After witnessing the power of steel drums in bringing communities together, Harvey Price wanted to see if the same could hold true in one notoriously divided area of the world — Israel.
So about five years ago, Price founded Peace Drums, an organization in Haifa — a city known for its interfaith coexistence — that aims to connect Israeli Jews, Muslims and Christians in fourth- through 11th grades in a steel drum band. In addition to providing opportunities for students from different backgrounds to interact through rehearsing, learning and performing together, Peace Drums encourages serious conversations to bring participants together.
“The [participating] kids and the parents believe in the shared experience of learning and making music together,” said Price, executive director at Peace Drums. “Half of this project is about music education on a serious level, and the other half is about shared experiences with Christians, Muslims and Jews.”
On April 21, The Ardmore Music Hall will host a concert and dinner to benefit Peace Drums. The fundraiser will feature performances by the Trevor Street Band, Delaware Steel and Philly Pan Stars.
This is the second year this fundraiser has taken place.
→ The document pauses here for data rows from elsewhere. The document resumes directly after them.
Computed values

According to r2SCAN+rVV10, O7 Sr8 (P4/mmm) has a net magnetic moment of 0.0 μB/atom.
At the r2SCAN+U ΔSCF, scaled to measurement level, Ca2AcPBr4 (P3m1) shows an estimated energy of Ce³⁺'s lowest 4f-5d absorption of 2.40 eV.
At the r²SCAN level, Cu3 N3 Pt6 Ti7 (Pm-3m) shows a shear modulus of 87 GPa and a Young's modulus of 232 GPa.
According to r2SCAN+rVV10, Bi14 Rh3 (Fddd) has a calculated band gap of 0.0 eV. Experimentally, it has a band gap of 0 eV (a metal, no gap).
According to GGA-PBEsol, Ir4CuB3 (I4/mcm) has a density of 16.65 g/cm³, an energy above competing phases of 204 meV/atom and a states at Fermi level of 0.52 per eV per atom.
According to r²SCAN, Au2 C3 Zr4 (P4/mmm) has a volume of 15 Å³/atom.
At the DD-RSH-CAM with spin-orbit coupling level, Ge1 S1 Se1 (P2_1/c) shows a calculated excess of the least direct gap over the band gap by DD-RSH-CAM of 0.34 eV.
According to r²SCAN, the neutral copper vacancy in Au3 Ca1 Cu1 Lu3 Si4 (P6_3/mmc) has a change of the net moment by a vacancy of 0.00 μB.
At the r²SCAN level, Al1 Hf1 Ir4 Na1 Si2 (P4/mmm) shows a density of 12.14 g/cm³, an energy above competing phases of 64 meV/atom, a cohesive energy of 6.24 eV/atom and a states at Fermi level of 0.17 per eV per atom.
According to r2SCAN+U, layered LiCrO2 has a density of 4.33 g/cm³ and an energy above competing phases of -139 meV/atom.
At the r²SCAN level, Ge17 Y6 (P-62m) shows a net magnetic moment of 0.0 μB/atom.
According to r2SCAN+rVV10, CdPdF6 (R-3) has a net magnetic moment of 0.0 μB/atom.
At the r²SCAN level, ordered RaHf0.5Ti0.5O3 (Fm-3m) shows a formation energy of -3.4 eV/atom.
At the HSE06 level, As2 Cd1 O6 (P-31m) (remark: or more) shows a least vertical distance from the electrons' band to the next, near its edge, in HSE06 of 3 eV.
According to r2SCAN+rVV10, ordered Hf1.5Ti1.5Ru4Sn (Pm-3m) has a density of 11.46 g/cm³, an energy above competing phases of 39 meV/atom, a cohesive energy of 6.69 eV/atom and a states at Fermi level of 0.09 per eV per atom.
According to HSE06, Li2 S2 V1 (P-3m1) has a calculated least direct gap of 3.74 eV.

Calculated properties

With r²SCAN, we obtain for In₃Mg₂ in R3̄m (remark: doubtful) a near-Fermi-level density of states (DOS, window half-width ≈ 0.2 eV) of 0.340 states/eV per atom.
Calculations on tetragonal YC2 in I4/mmm (-2% uniaxial strain along [110]) with CHGNet 0.3.0 (machine-learned potential) (remark: without LO-TO splitting) yield a highest-frequency Γ mode without LO–TO splitting of 1616 1/cm.
Calculations on WTa₅ in P4/mmm with MACE-MPA-0 (machine-learned potential) (remark: without LO-TO splitting) yield a highest-frequency Γ mode without LO–TO splitting of 161 1/cm.
Calculations on wurtzite CdS in P63mc (-1% uniaxial strain along [0001]) with AM05 (remark: doubtful) yield a mean electronic dielectric constant ε_∞ of 6.077 and a long-wavelength index of refraction (isotropic average) of 2.465. Experimentally, unstrained CdS (P63mc) has an electronic permittivity of 5.27 (298 K). Experimentally, unstrained CdS (greenockite, P63mc) has a refractive index of 2.5.
Calculations on AlGa₃N₂P₂ in P3m1 (+0.75% uniaxial strain parallel to [112̄0]) with PBEsol yield a V/N of 15.5 A^3/atom.
With MS-B86bl, we obtain for AuPt₂Y₂Ca in I4mm a formation energy of -1.00 eV per atom.
Calculations on MgTaIr2 in I4/mmm with PET-OMat-S (machine-learned potential) yield a lowest Γ-point phonon frequency excluding acoustic modes (imaginary reported as negative) of 115.3 1/cm.
With r²SCAN, we obtain for CuZr₂Hf in P4/mmm a unit-cell parameter a of 3.167 Å, a unit-cell parameter c of 7.968 Å, a ρ of 8.818 g cm⁻³, an average nearest-neighbor distance of 2.929 Å and an average nearest-neighbor distance around Zr (CN = 13) of 3.095 Å.
With r²SCAN, we obtain for GaPt₄Ge in P4/mmm a formation energy of -0.52 eV per atom.
With SevenNet-0 (machine-learned potential), we obtain for Al₄Ru₃Fe in P4/mmm a Voigt–Reuss–Hill shear modulus of 67.30 GPa, an isotropic Young's modulus in the Voigt–Reuss–Hill (VRH) scheme of 176.8 GPa, an elastic modulus C11 of 237.1 GPa, an elastic modulus C12 of 139.0 GPa, an elastic modulus C13 of 120.4 GPa and an elastic modulus C33 of 199.7 GPa.
With LDA, we obtain for SnBr2I2 in C2/c a direction-averaged hole mass m_h (harmonic mean) of 1.657 m₀, a Voigt–Reuss–Hill shear modulus of 5.30 GPa, an isotropic Young's modulus in the Voigt–Reuss–Hill (VRH) scheme of 13.57 GPa and a Poisson's ratio from the Hill-averaged bulk and shear moduli of 0.281.
With PBEsol, we obtain for GaAuV₄ in Cmmm a polycrystalline P-wave velocity of 5.340 km s⁻¹, a v_t (polycrystal) of 2.537 km s⁻¹ and a θ_D^el of 352.8 K.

Computed values

A neutral hafnium monovacancy (VHf) in Sn6Mn6Hf (space group P6/mmm, hexagonal) (Hf-rich) was studied in r2SCAN meta-GGA, where its unrelaxed formation energy equals 2.04 eV and its change of net moment equals 0.0 μB. Within r2SCAN meta-GGA, a neutral niobium monovacancy (VNb) in Nb2HfC2 (space group Immm, orthorhombic) (Nb-rich) is found to have a unrelaxed formation energy of 5.48 eV and a change of net moment of 0.0 μB. Within r2SCAN meta-GGA, a neutral sulfur monovacancy (VS) in InCuSr2O3S (space group P4/nmm, tetragonal) (S-rich) (remark: Another defect let the crystal relax to a form that is 3 meV per atom lower, so the crystal is unstable at 0 K, and these numbers are for the undistorted form) is found to have a unrelaxed formation energy of 3.82 eV and a change of net moment of 0.0 μB. A neutral zirconium monovacancy (VZr) in WC-type ZrTe (Zr-rich) was studied in r2SCAN meta-GGA, where its unrelaxed formation energy equals 2.08 eV and its change of net moment equals 0.0 μB.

Last year, it took place at a Veterans of Foreign Wars hall, but the space was too small; this year, the organization rented space at the larger Ardmore facility.
“This second year represents a major expansion, not only in that we’ve moved it to a larger, more prominent venue, but we have about 100 more people coming this year than last year,” said David Kramer, who does marketing for Peace Drums. “This year, we have catered dinner, whereas last year, there were just some buffet foods. Also, this year, there’ll be three live bands playing over the course of the evening. Last year, there was just one band.”
In addition, the fundraiser raised $25,000 last year, while so far, this year’s event has already generated $30,000 in ticket sales. Price said he hopes to raise an additional $30,000 in donations during the event. The money raised will go toward supporting Peace Drums’ efforts, including the teacher’s salary and costs to transport students and instruments to and from Haifa.
Price, an associate professor of music at the University of Delaware who has worked with steel drums for about 20 years, has performed in Israel since the late ’90s. Knowing the role of steel bands in community music-making in Trinidad, and having seen how participants in bands become fast friends, Price wanted to start a steel drum band in the country.
“My thesis, or my theory, was that I could use [steel drums] as a shared experience between Arabs and Jews in Israel,” said Price, who has lived in Philadelphia his entire life and grew up attending Temple Judea.
Over the past five years, Price said, the organization has grown from 20 students to about 70. Some of the older students have been in the band for years — something that Price said separates Peace Drums from other, similar organizations.
The students have grown closer through working together, such as on a tour they took to Vienna in October. In addition, the students have formed friendships and visit one another’s homes for Jewish, Muslim and Christian holidays, Price said.
He said that people in the United States are often surprised to hear that his program works with Arab communities in Israel.
“This is a really vibrant program that’s in it for the long haul,” Price said, “and is really working to bridge gaps within Israeli society.”